Work request:
The exercise asks for every line of the data to be reproduced exactly.

Information supplied:
+===+

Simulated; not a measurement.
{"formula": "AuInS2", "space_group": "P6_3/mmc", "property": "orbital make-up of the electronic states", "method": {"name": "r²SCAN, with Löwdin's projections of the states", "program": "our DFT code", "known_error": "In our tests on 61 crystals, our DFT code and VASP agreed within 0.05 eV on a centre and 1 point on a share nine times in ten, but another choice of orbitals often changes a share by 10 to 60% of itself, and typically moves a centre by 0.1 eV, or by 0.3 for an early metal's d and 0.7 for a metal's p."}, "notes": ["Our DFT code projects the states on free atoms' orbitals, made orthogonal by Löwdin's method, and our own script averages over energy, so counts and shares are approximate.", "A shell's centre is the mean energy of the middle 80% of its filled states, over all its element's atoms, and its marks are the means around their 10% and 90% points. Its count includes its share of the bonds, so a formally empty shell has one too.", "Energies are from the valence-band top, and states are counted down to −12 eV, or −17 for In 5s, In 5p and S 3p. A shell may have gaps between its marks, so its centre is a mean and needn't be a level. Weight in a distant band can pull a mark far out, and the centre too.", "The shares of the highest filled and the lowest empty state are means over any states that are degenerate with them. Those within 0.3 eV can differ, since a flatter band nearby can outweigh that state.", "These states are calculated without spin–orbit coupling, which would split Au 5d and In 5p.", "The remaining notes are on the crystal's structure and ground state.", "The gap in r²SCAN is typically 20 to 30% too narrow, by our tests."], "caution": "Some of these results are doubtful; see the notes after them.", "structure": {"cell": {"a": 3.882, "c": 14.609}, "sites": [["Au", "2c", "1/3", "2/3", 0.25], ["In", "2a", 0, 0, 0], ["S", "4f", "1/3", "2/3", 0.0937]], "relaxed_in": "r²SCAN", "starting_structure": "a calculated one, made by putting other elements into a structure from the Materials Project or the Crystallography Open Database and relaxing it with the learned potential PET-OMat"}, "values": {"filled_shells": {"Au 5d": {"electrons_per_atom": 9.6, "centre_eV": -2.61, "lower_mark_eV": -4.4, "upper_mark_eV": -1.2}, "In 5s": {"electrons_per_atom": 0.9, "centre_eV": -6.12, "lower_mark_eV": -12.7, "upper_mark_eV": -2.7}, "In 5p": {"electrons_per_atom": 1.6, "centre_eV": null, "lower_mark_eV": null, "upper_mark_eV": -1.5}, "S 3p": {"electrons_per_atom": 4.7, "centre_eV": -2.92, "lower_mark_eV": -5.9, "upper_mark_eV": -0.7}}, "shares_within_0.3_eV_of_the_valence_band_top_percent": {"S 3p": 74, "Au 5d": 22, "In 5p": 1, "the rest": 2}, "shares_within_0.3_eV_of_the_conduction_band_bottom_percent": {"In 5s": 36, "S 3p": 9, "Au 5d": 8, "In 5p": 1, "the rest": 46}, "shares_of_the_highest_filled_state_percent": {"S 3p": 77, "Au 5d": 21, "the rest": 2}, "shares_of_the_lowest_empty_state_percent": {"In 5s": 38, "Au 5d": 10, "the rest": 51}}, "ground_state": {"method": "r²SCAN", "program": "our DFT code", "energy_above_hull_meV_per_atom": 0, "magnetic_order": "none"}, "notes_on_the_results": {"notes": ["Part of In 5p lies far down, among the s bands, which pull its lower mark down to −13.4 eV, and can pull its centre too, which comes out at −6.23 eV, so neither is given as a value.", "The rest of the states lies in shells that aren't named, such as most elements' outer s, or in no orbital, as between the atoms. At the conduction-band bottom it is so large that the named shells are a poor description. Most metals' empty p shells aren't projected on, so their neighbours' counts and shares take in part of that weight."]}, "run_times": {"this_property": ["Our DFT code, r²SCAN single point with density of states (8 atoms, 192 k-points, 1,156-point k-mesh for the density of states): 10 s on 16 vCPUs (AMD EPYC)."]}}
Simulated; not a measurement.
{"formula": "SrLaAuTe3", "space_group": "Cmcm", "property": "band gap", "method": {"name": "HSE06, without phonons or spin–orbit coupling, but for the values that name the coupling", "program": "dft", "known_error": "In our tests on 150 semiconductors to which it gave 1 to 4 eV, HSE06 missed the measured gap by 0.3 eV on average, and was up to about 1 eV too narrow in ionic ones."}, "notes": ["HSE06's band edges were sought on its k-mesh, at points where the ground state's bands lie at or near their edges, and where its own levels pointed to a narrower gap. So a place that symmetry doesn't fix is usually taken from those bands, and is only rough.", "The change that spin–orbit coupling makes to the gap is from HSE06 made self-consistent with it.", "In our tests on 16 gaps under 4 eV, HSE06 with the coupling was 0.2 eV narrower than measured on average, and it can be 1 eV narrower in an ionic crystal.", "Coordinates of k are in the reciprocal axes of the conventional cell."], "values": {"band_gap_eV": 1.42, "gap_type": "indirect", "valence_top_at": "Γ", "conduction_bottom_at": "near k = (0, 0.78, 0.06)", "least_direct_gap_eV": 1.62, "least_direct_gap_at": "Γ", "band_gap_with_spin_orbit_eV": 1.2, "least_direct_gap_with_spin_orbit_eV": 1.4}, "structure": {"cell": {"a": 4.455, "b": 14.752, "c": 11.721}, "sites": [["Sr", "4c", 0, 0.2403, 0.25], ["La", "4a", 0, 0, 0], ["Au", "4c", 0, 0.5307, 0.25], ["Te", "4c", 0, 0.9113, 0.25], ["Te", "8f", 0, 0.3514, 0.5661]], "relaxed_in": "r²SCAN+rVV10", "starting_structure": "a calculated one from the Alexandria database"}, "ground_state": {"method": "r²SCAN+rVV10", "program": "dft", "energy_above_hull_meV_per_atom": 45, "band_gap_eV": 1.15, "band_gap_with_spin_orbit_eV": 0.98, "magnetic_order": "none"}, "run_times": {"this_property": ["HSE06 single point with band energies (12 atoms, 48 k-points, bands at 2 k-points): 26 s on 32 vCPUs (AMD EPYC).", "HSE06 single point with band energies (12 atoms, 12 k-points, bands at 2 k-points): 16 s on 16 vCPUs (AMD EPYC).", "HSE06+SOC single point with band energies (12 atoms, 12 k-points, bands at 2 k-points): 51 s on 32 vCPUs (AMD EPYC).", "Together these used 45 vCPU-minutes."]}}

+===+

Response to this task:
Simulated; not a measurement.
{"formula": "AuInS2", "space_group": "P6_3/mmc", "property": "orbital make-up of the electronic states", "method": {"name": "r²SCAN, with Löwdin's projections of the states", "program": "our DFT code", "known_error": "In our tests on 61 crystals, our DFT code and VASP agreed within 0.05 eV on a centre and 1 point on a share nine times in ten, but another choice of orbitals often changes a share by 10 to 60% of itself, and typically moves a centre by 0.1 eV, or by 0.3 for an early metal's d and 0.7 for a metal's p."}, "notes": ["Our DFT code projects the states on free atoms' orbitals, made orthogonal by Löwdin's method, and our own script averages over energy, so counts and shares are approximate.", "A shell's centre is the mean energy of the middle 80% of its filled states, over all its element's atoms, and its marks are the means around their 10% and 90% points. Its count includes its share of the bonds, so a formally empty shell has one too.", "Energies are from the valence-band top, and states are counted down to −12 eV, or −17 for In 5s, In 5p and S 3p. A shell may have gaps between its marks, so its centre is a mean and needn't be a level. Weight in a distant band can pull a mark far out, and the centre too.", "The shares of the highest filled and the lowest empty state are means over any states that are degenerate with them. Those within 0.3 eV can differ, since a flatter band nearby can outweigh that state.", "These states are calculated without spin–orbit coupling, which would split Au 5d and In 5p.", "The remaining notes are on the crystal's structure and ground state.", "The gap in r²SCAN is typically 20 to 30% too narrow, by our tests."], "caution": "Some of these results are doubtful; see the notes after them.", "structure": {"cell": {"a": 3.882, "c": 14.609}, "sites": [["Au", "2c", "1/3", "2/3", 0.25], ["In", "2a", 0, 0, 0], ["S", "4f", "1/3", "2/3", 0.0937]], "relaxed_in": "r²SCAN", "starting_structure": "a calculated one, made by putting other elements into a structure from the Materials Project or the Crystallography Open Database and relaxing it with the learned potential PET-OMat"}, "values": {"filled_shells": {"Au 5d": {"electrons_per_atom": 9.6, "centre_eV": -2.61, "lower_mark_eV": -4.4, "upper_mark_eV": -1.2}, "In 5s": {"electrons_per_atom": 0.9, "centre_eV": -6.12, "lower_mark_eV": -12.7, "upper_mark_eV": -2.7}, "In 5p": {"electrons_per_atom": 1.6, "centre_eV": null, "lower_mark_eV": null, "upper_mark_eV": -1.5}, "S 3p": {"electrons_per_atom": 4.7, "centre_eV": -2.92, "lower_mark_eV": -5.9, "upper_mark_eV": -0.7}}, "shares_within_0.3_eV_of_the_valence_band_top_percent": {"S 3p": 74, "Au 5d": 22, "In 5p": 1, "the rest": 2}, "shares_within_0.3_eV_of_the_conduction_band_bottom_percent": {"In 5s": 36, "S 3p": 9, "Au 5d": 8, "In 5p": 1, "the rest": 46}, "shares_of_the_highest_filled_state_percent": {"S 3p": 77, "Au 5d": 21, "the rest": 2}, "shares_of_the_lowest_empty_state_percent": {"In 5s": 38, "Au 5d": 10, "the rest": 51}}, "ground_state": {"method": "r²SCAN", "program": "our DFT code", "energy_above_hull_meV_per_atom": 0, "magnetic_order": "none"}, "notes_on_the_results": {"notes": ["Part of In 5p lies far down, among the s bands, which pull its lower mark down to −13.4 eV, and can pull its centre too, which comes out at −6.23 eV, so neither is given as a value.", "The rest of the states lies in shells that aren't named, such as most elements' outer s, or in no orbital, as between the atoms. At the conduction-band bottom it is so large that the named shells are a poor description. Most metals' empty p shells aren't projected on, so their neighbours' counts and shares take in part of that weight."]}, "run_times": {"this_property": ["Our DFT code, r²SCAN single point with density of states (8 atoms, 192 k-points, 1,156-point k-mesh for the density of states): 10 s on 16 vCPUs (AMD EPYC)."]}}
Simulated; not a measurement.
{"formula": "SrLaAuTe3", "space_group": "Cmcm", "property": "band gap", "method": {"name": "HSE06, without phonons or spin–orbit coupling, but for the values that name the coupling", "program": "dft", "known_error": "In our tests on 150 semiconductors to which it gave 1 to 4 eV, HSE06 missed the measured gap by 0.3 eV on average, and was up to about 1 eV too narrow in ionic ones."}, "notes": ["HSE06's band edges were sought on its k-mesh, at points where the ground state's bands lie at or near their edges, and where its own levels pointed to a narrower gap. So a place that symmetry doesn't fix is usually taken from those bands, and is only rough.", "The change that spin–orbit coupling makes to the gap is from HSE06 made self-consistent with it.", "In our tests on 16 gaps under 4 eV, HSE06 with the coupling was 0.2 eV narrower than measured on average, and it can be 1 eV narrower in an ionic crystal.", "Coordinates of k are in the reciprocal axes of the conventional cell."], "values": {"band_gap_eV": 1.42, "gap_type": "indirect", "valence_top_at": "Γ", "conduction_bottom_at": "near k = (0, 0.78, 0.06)", "least_direct_gap_eV": 1.62, "least_direct_gap_at": "Γ", "band_gap_with_spin_orbit_eV": 1.2, "least_direct_gap_with_spin_orbit_eV": 1.4}, "structure": {"cell": {"a": 4.455, "b": 14.752, "c": 11.721}, "sites": [["Sr", "4c", 0, 0.2403, 0.25], ["La", "4a", 0, 0, 0], ["Au", "4c", 0, 0.5307, 0.25], ["Te", "4c", 0, 0.9113, 0.25], ["Te", "8f", 0, 0.3514, 0.5661]], "relaxed_in": "r²SCAN+rVV10", "starting_structure": "a calculated one from the Alexandria database"}, "ground_state": {"method": "r²SCAN+rVV10", "program": "dft", "energy_above_hull_meV_per_atom": 45, "band_gap_eV": 1.15, "band_gap_with_spin_orbit_eV": 0.98, "magnetic_order": "none"}, "run_times": {"this_property": ["HSE06 single point with band energies (12 atoms, 48 k-points, bands at 2 k-points): 26 s on 32 vCPUs (AMD EPYC).", "HSE06 single point with band energies (12 atoms, 12 k-points, bands at 2 k-points): 16 s on 16 vCPUs (AMD EPYC).", "HSE06+SOC single point with band energies (12 atoms, 12 k-points, bands at 2 k-points): 51 s on 32 vCPUs (AMD EPYC).", "Together these used 45 vCPU-minutes."]}}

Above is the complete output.